_YOUR OBJECTIVE_.
Repeat only the stretch of lines below that runs from the line with "CuMnN (P4/nmm), under 12 GPa" through the line with "Sr2AlTaO6 (C2/m)", unaltered.
______________________________
Calculated properties

| Formula | Symmetry | System | Method | Remark | Result |
|---|---|---|---|---|---|
| NiPd4 | I4/m | (121)-oriented surface, slab: large | RPBE | - | adsorption energy of H by RPBE -0.37 eV; adsorption energy of O by RPBE 1.02 eV; adsorption energy of H less that of O by RPBE -1.39 eV |
| Pd5Sb | Cmmm | (131)-oriented surface, slab: large | RPBE | - | adsorption energy of H by RPBE -0.39 eV; adsorption energy of S by RPBE -1.08 eV; adsorption energy of H less that of S by RPBE 0.69 eV |
| AuGe4Ni3 | Pm | (011)-oriented surface, slab: large | RPBE | - | adsorption energy of H by RPBE -0.04 eV; adsorption energy of Cl by RPBE -0.71 eV; adsorption energy of H less that of Cl by RPBE 0.67 eV |
| GeN2Ti3 | P63/mmc | (10-10)-oriented surface, slab: large | RPBE | - | adsorption energy of H by RPBE 0.12 eV |
| CuGa3Ge6Lu6Ni2Y6 | P21/m | (001)-oriented surface | RPBE | - | adsorption energy of H by RPBE -0.56 eV; adsorption energy of NH by RPBE -0.69 eV; adsorption energy of H less that of NH by RPBE 0.13 eV |
| Ni2Pt7 | P-31m | (0001)-oriented surface | RPBE | - | adsorption energy of H by RPBE -0.11 eV |
| MoRe2As7 | I4/mmm | (112) surface | RPBE | - | adsorption energy of H by RPBE -0.10 eV |
| ZrRh2Pd2 | Cmmm | (010) surface | RPBE | - | adsorption energy of H by RPBE -0.23 eV; adsorption energy of OH by RPBE 0.58 eV; adsorption energy of H less that of OH by RPBE -0.81 eV |
| HfZnGa2 | P42/mmc | (112) surface | RPBE | - | adsorption energy of H by RPBE -0.20 eV |
| Bi5OPb15Tl7 | R3m | - | RPBE | relaxed again to a volume 10% larger than its try's | adsorption energy of H by RPBE -0.45 eV; adsorption energy of OH by RPBE 0.22 eV; adsorption energy of H less that of OH by RPBE -0.67 eV |
| Mo6Ni6C | Fd-3m | (100) surface | RPBE | - | adsorption energy of H by RPBE -0.62 eV; adsorption energy of CO by RPBE -1.49 eV; adsorption energy of H less that of CO by RPBE 0.86 eV |
| ScNiB3 | R-3m | (0001) surface | RPBE | - | adsorption energy of H by RPBE 0.10 eV; adsorption energy of OH by RPBE 0.51 eV; adsorption energy of H less that of OH by RPBE -0.41 eV |
| Pt9Sn2Ta | P-3m1 | (0001)-oriented surface | RPBE | - | adsorption energy of H by RPBE -0.10 eV; adsorption energy of S by RPBE -0.59 eV; adsorption energy of H less that of S by RPBE 0.50 eV |
| Ge7HfSe7Y13 | C2 | (010)-oriented surface | RPBE | - | adsorption energy of H by RPBE -0.03 eV |
| AlGa2Hf | P-3m1 | (0001)-oriented surface, slab: large | RPBE | - | adsorption energy of H by RPBE 0.22 eV; adsorption energy of CO by RPBE -1.09 eV; adsorption energy of H less that of CO by RPBE 1.30 eV |
| NiPTa | Pnma | (210)-oriented surface | RPBE | - | adsorption energy of H by RPBE -0.48 eV; adsorption energy of S by RPBE -1.60 eV; adsorption energy of H less that of S by RPBE 1.12 eV |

MoPdNi2Ge2 in P4mm, #99 (+3.6% shear strain between [110] and [001]) was studied in MACE-MPA-0 (machine-learned potential), where its strain energy equals 3.489 meV/atom and its shear stress τ equals 2.266 GPa.
Within DFT-r2SCAN, ordered Ta0.6Nb0.4C in Immm, #71 (+0.75% biaxial strain in the (010) plane) is found to have a D(E) averaged from about 0.2 eV below to about 0.2 eV above EF of 0.327 states/eV per atom, a strain energy of 3.206 meV/atom and an average in-plane stress (tensile positive) of 5.963 GPa.
HfPdCu in I4mm (-1.5% biaxial strain in the (110) plane) was studied in DFT-HSE06, where its mean atomic volume equals 15.8 A^3/atom.
Zr4NiGaN2 in P-6m2, #187 was studied in DFT-PBEsol, where its D(E) averaged from about 0.2 eV below to about 0.2 eV above EF equals 0.678 states/eV per atom.
BaIrGa2 in R-3m, #166 was studied in DFT (LDA) (remark: doubtful: it includes the strain energy of another functional's geometry), where its ΔHf equals -0.48 eV per atom.
Within optB88-vdW, YRh2B2C in I4/mmm, #139 (at 20 GPa) is found to have a mean atomic volume of 11.5 A^3/atom.
LiZnGe in P6_3/mmc, #194 was studied in DFT-HSE06, where its ΔHf equals -0.17 eV per atom.
SrSnS3 in Pm-3m, #221 was studied in MACE-MPA-0 (machine-learned potential), where its bulk modulus equals 60 GPa.
C4H4TlI3N2 in P-1 was studied in rVV10 (remark: doubtful), where its electron band mass equals 1.51 m₀.
Within DFT-PBEsol, CsNaPo in P4/nmm, #129 is found to have a n(193 nm) of 1.001, a k at 193 nm of 1.316 and an isotropically averaged refractive index n(λ → ∞) of 2.248.
InGaAlTe4 in P-4, #81 (P-4 order with 67% unlike pairs) was studied in MACE-MPA-0 (machine-learned potential) (remark: doubtful), where its mean atomic volume equals 33.8 A^3/atom.
Within DFT-r2SCAN, Mo2FeGaN in P4/mmm, #123 (on the lattice of Cr2FeGaN) (remark: doubtful: a control may not isolate what it is meant to, or may not be quite as described) is found to have a magnetic moment of 0.28 μB/atom.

Q: What does GGA-PBEsol give for Co4NiCu3 (R-3m)?
A: The volume is 10.8 Å^3/atom.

First-principles data

formula & symmetry & case & theory & result \\
\hline
K4ZnAs2 & R-3m & - & revPBE & shear modulus (Hill average) 7.91 GPa; Young's modulus (Hill average) 20.63 GPa; elastic constant C11 31.29 GPa; elastic constant C12 11.43 GPa; elastic constant C13 7.91 GPa \\
Mg5HgSTe2Se3 & Cm & (100) in-plane biaxial strain of +1.2% & DFT-PBEsol & mean electron effective mass 0.15 electron masses \\
Pb3CdS4 & R-3m & +3% biaxial strain in the (0001) plane, other dimensions held & SevenNet-0 (machine-learned potential) & energy relative to the unstrained cell 16.12 meV/atom; mean in-plane stress, positive in tension 3.200 GPa \\
titanium(III) nitride & - & under uniaxial strain of +1.5% in the [001] direction & DFT-r2SCAN & density of states within about 0.2 eV of the Fermi level 0.393 states/eV per atom; mean Fermi velocity 7.563 10⁵ m/s \\
ordered Sn0.375Si0.625 & C2/c & under uniaxial strain of -2.4% in the [100] direction & DFT (LDA) & calculated band gap 0.3 eV \\
MgZnSi2O6 & R3 & at 6 GPa & HSE06@PBE & calculated smallest direct gap 7.139 eV \\
Ca3SnCl8 & P3m1 & - & rev-vdW-DF2 & hole mass (harmonic mean over directions) 4.180 m_e \\
W2MoS6 & P3m1 & -1.5% biaxial strain in the (0001) plane & r²SCAN+D3(BJ) & lowest optical phonon at the zone centre (negative if imaginary) 21.61 cm⁻¹ \\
Simulation summary

formula; symmetry; theory; result
NiPSe; P213; r2SCAN; "ε1 at 633 nm 10; optical dielectric constant (imaginary part, 633 nm) 15"
Zr2TiSe4; #12; r2SCAN; elastic stiffness constant C46 12.5 GPa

1. Ni3CoSi8 in Pm-3m, Sn at the Si position (SnSi), 1 in 16: revPBE D(E) averaged from about 0.4 eV below to about 0.4 eV above EF 0.234 states/eV per atom
2. aluminum diboride in P6/mmm, Hg at the Al position (HgAl), 1 in 8: PBEsol D(E) averaged from about 0.4 eV below to about 0.4 eV above EF 0.150 states/eV per atom
3. Ni5Fe3B4 in Pm: r²SCAN D(E) averaged from about 0.4 eV below to about 0.4 eV above EF 0.570 states/eV per atom, spin polarisation near the Fermi level -44.43 %, maximum site-projected spin moment 2.556 Bohr magnetons
4. Pd3Ag in Pm-3m: PBEsol D(E) averaged from about 0.4 eV below to about 0.4 eV above EF 0.959 states/eV per atom, Voigt–Reuss–Hill shear modulus 56.11 GPa, Young's modulus (Voigt–Reuss–Hill average) 152.5 GPa, ν_VRH 0.359, speed of sound (longitudinal, polycrystalline) 4.643 km s⁻¹, vt (polycrystal) 2.178 km s⁻¹
5. Mo2Nb3TiC3 in P3m1, N at the C position (NC) (next to 3 Mo and 3 Nb), 16.7% N: PBE+D2 D(E) averaged from about 0.4 eV below to about 0.4 eV above EF 0.549 states/eV per atom
6. AlNiHf in P-62m: LDA D(E) averaged from about 0.4 eV below to about 0.4 eV above EF 0.480 states/eV per atom
7. In in I4/mmm, Cd substituting for In, 1 in 27: PBE D(E) averaged from about 0.4 eV below to about 0.4 eV above EF 0.411 states/eV per atom
8. W3Mo5N8 in Cm, neutral N vacancy (site 6 of 6), 32-atom cell: r²SCAN+SOC D(E) averaged from about 0.4 eV below to about 0.4 eV above EF 0.374 states/eV per atom
9. WGeSi in I4mm, In substituting for Si, 20% In: r²SCAN+SOC D(E) averaged from about 0.4 eV below to about 0.4 eV above EF 0.256 states/eV per atom
10. Al10MoNb in R-3: PBE+rVV10L D(E) averaged from about 0.4 eV below to about 0.4 eV above EF 0.234 states/eV per atom
11. TiNbN2 in P3m1: PBE D(E) averaged from about 0.4 eV below to about 0.4 eV above EF 0.620 states/eV per atom
12. B2 RuAl in Pm-3m, neutral Al vacancy, 32-atom cell: PBEsol D(E) averaged from about 0.4 eV below to about 0.4 eV above EF 0.843 states/eV per atom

Computed values

| Crystal | Space group | Theory | Result | observed |
|---|---|---|---|---|
| Pd3GeP16F48 | R3m | r²SCAN+rVV10 | density 2.64 g/cm³; energy above competing phases 80 meV/atom; cohesive energy 4.10 eV/atom | - |
| monoclinic CsBi₅Te₈ | C2/m | r²SCAN+rVV10 | density 6.85 g/cm³; energy above competing phases 19 meV/atom; cohesive energy 2.79 eV/atom | - |
| chalcopyrite CuAlS2 | I-42d | r2SCAN | density 3.50 g/cm³; energy above competing phases -62 meV/atom; cohesive energy 4.32 eV/atom | density 3.47 g/cm³ (chalcopyrite) |
| monoclinic IrMoO₆ | P2₁/c | r2SCAN | density 6.27 g/cm³; energy above competing phases 123 meV/atom; cohesive energy 5.00 eV/atom; states at Fermi level 0.15 per eV per atom | - |
| triclinic Ba₁₅MnSn₈Te₂₄ | P1 | HSEsol | density 5.37 g/cm³; energy above competing phases 70 meV/atom | - |
| orthorhombic barium metasilicate | - | r2SCAN | density 4.41 g/cm³; energy above competing phases 15 meV/atom; cohesive energy 6.27 eV/atom | density 4.4 g/cm³ |
| Ba3Hf2Se7 | I4/mmm | r2SCAN | density 6.08 g/cm³; energy above competing phases 43 meV/atom; cohesive energy 5.01 eV/atom | - |
| Hg8Cd15PdSe16S8 | P1 | r²SCAN+rVV10 | density 6.26 g/cm³; energy above competing phases 64 meV/atom; cohesive energy 2.56 eV/atom; states at Fermi level 0.00 per eV per atom | - |
| triclinic Pb₂S₅ | P1 | r²SCAN+rVV10 | density 5.58 g/cm³; energy above competing phases 92 meV/atom; cohesive energy 3.37 eV/atom | - |
| monoclinic TaVC | P2/m | r2SCAN | density 10.96 g/cm³; energy above competing phases 34 meV/atom; cohesive energy 7.35 eV/atom; states at Fermi level 0.33 per eV per atom | - |
| cubic AgTaF₆ (silver hexafluorotantalate) | Fm-3m | r²SCAN+rVV10 | density 4.12 g/cm³; energy above competing phases 46 meV/atom; cohesive energy 5.00 eV/atom | - |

Q: What does r²SCAN give for MgAs2O6 (space group P-31m)?
A: The shear modulus is 91 GPa and the Young's modulus is 228 GPa.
{"compound": "Fe₅Pd", "space_group": "Cmmm, orthorhombic", "method": "DFT-r2SCAN", "average Bader volume of Fe [Å³]": 11.7, "average Bader volume of Pd [Å³]": 16.4}
{"compound": "WRh₂Ir", "space_group": "Cmcm, orthorhombic", "method": "DFT-r2SCAN", "average Bader volume of W [Å³]": 12.7, "average Bader volume of Rh [Å³]": 14.0, "average Bader volume of Ir [Å³]": 16.1}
Crystal & System & Theory & Remark & Result \\
\hline
InGaZnO4 with an amorphous structure & Zn atom (bonded to 4 O; 2.90 Å from the defect) at interstitial H (charge +1; as a hydroxyl; nearest metals Zn at 2.4 Å, In at 2.7 Å, In at 2.9 Å, Zn at 2.9 Å and In at 2.9 Å) & LAK on r2SCAN geometries & such values missed their lab check; a learned potential made the glass; includes a lasting rearrangement of the glass & quadrupole coupling C_Q of ⁶⁷Zn 12.8 MHz \\
amorphous indium zinc oxide with an atomic In:Zn ratio of 1:3 & Zn atom (bonded to 4 O; 3.85 Å from the defect) at an O vacancy holding two H (charge 0; as two H on metals; the missing O was bonded to 1 In and 3 Zn; nearest metals Zn at 1.9 Å, Zn at 2.1 Å, Zn at 2.2 Å, In at 2.3 Å and Zn at 3.0 Å) & LAK on r2SCAN geometries & such values missed their lab check; a learned potential made the glass & quadrupole coupling C_Q of ⁶⁷Zn 25.5 MHz \\
amorphous mixed oxide of indium, gallium and zinc in the atomic proportions 1:1:4 & Zn atom (bonded to 4 O; 3.89 Å from the defect) at an O vacancy (charge +2; the missing O was bonded to 1 In, 1 Ga and 2 Zn; nearest metals Zn at 1.7 Å, Zn at 2.1 Å, Ga at 2.3 Å, In at 2.7 Å and Zn at 3.1 Å) & HSE06 on r2SCAN geometries & such values missed their lab check; a learned potential made the glass & quadrupole coupling C_Q of ⁶⁷Zn 24.1 MHz \\
amorphous mixed oxide of indium, gallium and zinc in the atomic proportions 1:3:6 & Zn atom (bonded to 5 O; to 4 O without the defect; 2.46 Å from the defect) at interstitial H (charge +1; as a hydroxyl; nearest metals Zn at 2.5 Å, Zn at 2.5 Å, Zn at 2.5 Å, In at 2.6 Å and Zn at 3.1 Å) & LAK on r2SCAN geometries & such values missed their lab check; a learned potential made the glass & quadrupole coupling C_Q of ⁶⁷Zn -10.8 MHz \\
amorphous mixed oxide of indium, gallium and zinc in the atomic proportions 1:1:2 & Zn atom (bonded to 4 O at 1.88 to 2.03 Å), pristine structure from quench run 6 & r2SCAN with semicore states & such values missed their lab check; a learned potential made the glass & quadrupole coupling C_Q of ⁶⁷Zn -26.4 MHz \\
amorphous mixed oxide of indium, gallium and zinc in the atomic proportions 2:1:2 & Zn atom (bonded to 4 O; 2.13 Å from the defect) at an O vacancy (charge +2; the missing O was bonded to 2 Ga and 1 Zn; nearest metals Zn at 2.1 Å, Ga at 2.3 Å, Ga at 2.8 Å, Zn at 3.1 Å and In at 3.1 Å) & HSE06 on r2SCAN geometries & such values missed their lab check; a learned potential made the glass & quadrupole coupling C_Q of ⁶⁷Zn 49.3 MHz \\
amorphous mixed oxide of indium, gallium and zinc in the atomic proportions 1:3:2 & Zn atom (bonded to 5 O at 1.88 to 2.13 Å), pristine structure from quench run 4 & HSE06 on r2SCAN geometries & such values missed their lab check; a learned potential made the glass & quadrupole coupling C_Q of ⁶⁷Zn -17.3 MHz \\
amorphous In-Zn oxide (In:Zn = 1:1) & Zn atom (neighbours O at 1.90, 1.97, 1.99 and 2.20 Å; nearest metal Zn at 2.91 Å; 2.77 Å from the defect) at an O vacancy (charge +2; the missing O was bonded to 2 In and 1 Zn; nearest metals In at 2.0 Å, In at 2.1 Å, Zn at 2.8 Å, Zn at 3.3 Å and Zn at 3.5 Å) & LAK on r2SCAN geometries & such values missed their lab check; a learned potential made the glass & quadrupole coupling C_Q of ⁶⁷Zn 19.7 MHz; field-gradient asymmetry η 0.54 \\
amorphous gallium zinc oxide with an atomic Ga:Zn ratio of 5:1 & Zn atom (neighbours O at 1.90, 1.91 and 1.99 Å; nearest metal Zn at 2.94 Å; 2.82 Å from the defect) at interstitial H (charge +1; as a hydroxyl; nearest metals Zn at 2.4 Å, Ga at 2.6 Å, Ga at 2.6 Å, Zn at 2.8 Å and Zn at 2.8 Å) & HSE06 on r2SCAN geometries & such values missed their lab check; a learned potential made the glass & quadrupole coupling C_Q of ⁶⁷Zn 46.2 MHz; field-gradient asymmetry η 0.07 \\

| compound | symmetry | case | functional | remark | result |
|---|---|---|---|---|---|
| tetragonal CS2 | P4_2/mnm, #136 | (001) in-plane biaxial strain of +1.5% | vdW-DF | doubtful | effective mass of electrons 1.71 m_0 |
| hexagonal InB2P3 | P6_3/m, #176 | - | HISS | - | computed E_gap 0.00 eV |
| tetragonal ZnBe4S5 | I-4m2, #119 | - | PET-OMat-S+D3(BJ) (machine-learned potential) | without LO-TO splitting | ω_max(Γ) 656 1/cm |
| rhombohedral CsSbTe2 | R3m, #160 | [0001]–[11-20] shear strain: +3.6% | LDA | doubtful | direction-averaged hole mass mh (harmonic mean) 1.327 m_0 |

Mo4S3SeTe4 (P3m1), +1.6% (0001) biaxial strain
functional: rVV10
volume: 23.1 Å³/atom

CdFr2H4 (I4/mmm)
functional: DFT (PBEsol)
volume: 20.2 Å³/atom

Ti5W (R32)
functional: EAM (force field)
volume: 17.7 Å³/atom

ScNa2SbTe4 (P2/m)
functional: DFT (PBEsol)
compression modulus: 33 GPa

HgCu2GeSSe3 (Cm)
functional: DFT (r2SCAN)
lattice parameter a: 8.076 angstrom
cell parameter along the b axis: 8.104 angstrom
length of lattice vector c: 6.766 angstrom
volumetric mass density: 6.218 g/cc
mean distance to the closest neighbouring atom: 2.362 angstrom
conventional unit-cell parameter β: 126.2 deg

Ta2BaAs2O11 (R-3m), +1.2% (11-20) biaxial strain
functional: DFT (r2SCAN)
volume: 15.8 Å³/atom

ZnNiCo2N (P4/mmm)
functional: SCAN
remark: doubtful: the cells may be in different spin or electronic states, so their differences needn't come from the stated change
density of states within about 0.2 eV of the Fermi energy: 0.227 states/eV per atom
spin polarization near the Fermi level: -1.71 %
maximum local spin moment: 1.369 μB

Sc3Cu3SiSe8 (P-4), -2.4% (001) biaxial strain
functional: r2SCAN+SOC
volume: 24.3 Å³/atom

AlBr2 (C2/m)
functional: PBEsol+D4
remark: doubtful: it relaxed to a cell whose proportions differ from the given one's by over 8%
volume: 30.1 Å³/atom

Pb2GeSSe5 (P3m1), fixed Sn2GeSSe5 cell
functional: r2SCAN+rVV10
remark: without LO-TO splitting
maximum zone-center phonon frequency (no LO-TO splitting): 318 cm⁻¹

w-BN (P63mc), -3% uniaxial strain along [11-20]
functional: MN15-L
calculated VBM–CBM gap: 5.24 eV
measured: unstrained BN (hexagonal (α-BN), P63/mmc): band gap 6.0 eV (approximate)

Ca3NAs (P63/mmc)
functional: hybrid DFT (HSE06)
lowest ω_opt(Γ) (< 0 if imaginary): 21.00 cm⁻¹

wurtzite-derived BeSiN2, -1.6% (001) biaxial strain
functional: DFT (r2SCAN)
ΔE vs. the undeformed cell: 8.469 meV atom⁻¹
average in-plane stress (tensile positive): -10.50 GPa

Sn2WZrSe3S5 (P1)
functional: DFT (r2SCAN)
remark: doubtful: the cell and its end members may not have kept one structure
energy of mixing ΔE_mix (reference states: ZrWSn2S8 and ZrWSn2Se8, both in space group C2/m): -8.824 meV atom⁻¹

CuMnN (P4/nmm), under 12 GPa
functional: hybrid DFT (HSE06)
remark: doubtful: it relaxed to a cell whose proportions differ from the given one's by over 8%
volume: 10.0 Å³/atom

211 MAX phase AlTa2C
functional: SCAN
density of states within about 0.2 eV of the Fermi energy: 0.311 states/eV per atom

MgHg2Zn2S5 (Imm2)
functional: DFT (PBEsol)
lowest ω_opt(Γ) (< 0 if imaginary): 18.68 cm⁻¹

Sr2AlTaO6 (C2/m)
functional: DFT (PBEsol)
remark: doubtful
directional harmonic mean hole mass ⟨1/mh*⟩⁻¹: 1.177 m0

MgLaRhSi2 (I-4m2)
functional: DFT (r2SCAN)
E_f: -0.78 eV per atom

PtRu (P4/mmm)
functional: DFT (PBEsol)
remark: without LO-TO splitting
maximum zone-center phonon frequency (no LO-TO splitting): 211 cm⁻¹

HgPtTi (P4/nmm), [100], [001] shear strain component = +2.4%
functional: DFT (r2SCAN)
mean distance to the closest neighbouring atom: 2.736 angstrom
min. Pt–1NN distance: 2.619 angstrom
largest Pt–ligand distance in the first coordination shell: 2.971 angstrom

Bi3SbS4Br4 (P1)
functional: r2SCAN+D3(BJ)
volume: 27.9 Å³/atom

SnTiBa2Se6 (Fm-3m)
functional: SCAN
remark: doubtful: it includes the strain energy of another functional's geometry
E_f: -1.25 eV per atom

NiCuLa3 (Cmcm)
functional: DFT (r2SCAN)
volume: 26.5 Å³/atom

crystal & symmetry & functional & largest site-resolved magnetic moment [μB] & spontaneous magnetization [T] & energy of the lowest non-ferromagnetic order relative to the ferromagnetic state [meV per magnetic atom] \\
\hline
MnTc2O6 & P-31m & r²SCAN & 2.40 & 0.00 & -22.4 \\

Within PBEsol, Ge5 S1 Se3 Te1 in R3m, no. 160 (under 8 GPa) is found to have a computed E_gap of 0.00 eV.
Cu1 Sb3 Ta2 in P-4m2, no. 115 was studied in HSE12+SOC, where its computed E_gap equals 0.00 eV.
Sc3UCo6Ge2 in P3m1 (+3% biaxial strain in the (0001) plane) was studied in HISS, where its computed E_gap equals 0.00 eV.
Within HSE06+D3(BJ), C14H16Cl2N2O6 in P-1 (at 4 GPa) is found to have a computed E_gap of 2.36 eV.
Within revM06, Cd1 Cl6 K4 in R-3c, no. 167 (-3% (0001) biaxial strain) is found to have a computed E_gap of 6.96 eV.
Ir1 Mo1 Rh1 W1 in Pmmm, no. 47 was studied in rev-vdW-DF2, where its computed E_gap equals 0.00 eV.
Within HSE06, Fe3Co4Pd3 in P3m1 is found to have a computed E_gap of 0.00 eV.
Fe1 Hf2 Re3 in R-3m, no. 166 was studied in PBEsol, where its computed E_gap equals 0.00 eV.
Within HSE06+D3, C6H4BrNO in P21/c is found to have a computed E_gap of 4.21 eV.
NbCu2 in Fd-3m was studied in HSE06, where its computed E_gap equals 0.00 eV.
Within PBEsol, Y2Ag2MgGa2 in P1 (Cm order) is found to have a computed E_gap of 0.00 eV.
Mn1 N2 Se2 in C2/m, no. 12 (magnetic ordering: 120° spiral) was studied in rev-vdW-DF2, where its computed E_gap equals 0.00 eV.
Within HISS+SOC, Au1 Co1 O2 in P6_3/mmc, no. 194 ([0001] axis strained uniaxially by -0.75%) is found to have a computed E_gap of 1.71 eV.
Within HSE06, Ca4 Mg1 S6 Sr1 in C2/m, no. 12 is found to have a computed E_gap of 3.53 eV.
B1 Fe6 P2 in P-62m, no. 189 (FM spin arrangement) was studied in PBEsol, where its computed E_gap equals 0.00 eV.
Within HSE06, S1 Zr1 in P4/nmm, no. 129 is found to have a computed E_gap of 0.00 eV. In the lab, S1 Zr1 (NaCl type, Fm-3m) shows a band gap of 0 eV (a metal, no gap).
______________________________
_REPLY_.
CuMnN (P4/nmm), under 12 GPa
functional: hybrid DFT (HSE06)
remark: doubtful: it relaxed to a cell whose proportions differ from the given one's by over 8%
volume: 10.0 Å³/atom

211 MAX phase AlTa2C
functional: SCAN
density of states within about 0.2 eV of the Fermi energy: 0.311 states/eV per atom

MgHg2Zn2S5 (Imm2)
functional: DFT (PBEsol)
lowest ω_opt(Γ) (< 0 if imaginary): 18.68 cm⁻¹

Sr2AlTaO6 (C2/m)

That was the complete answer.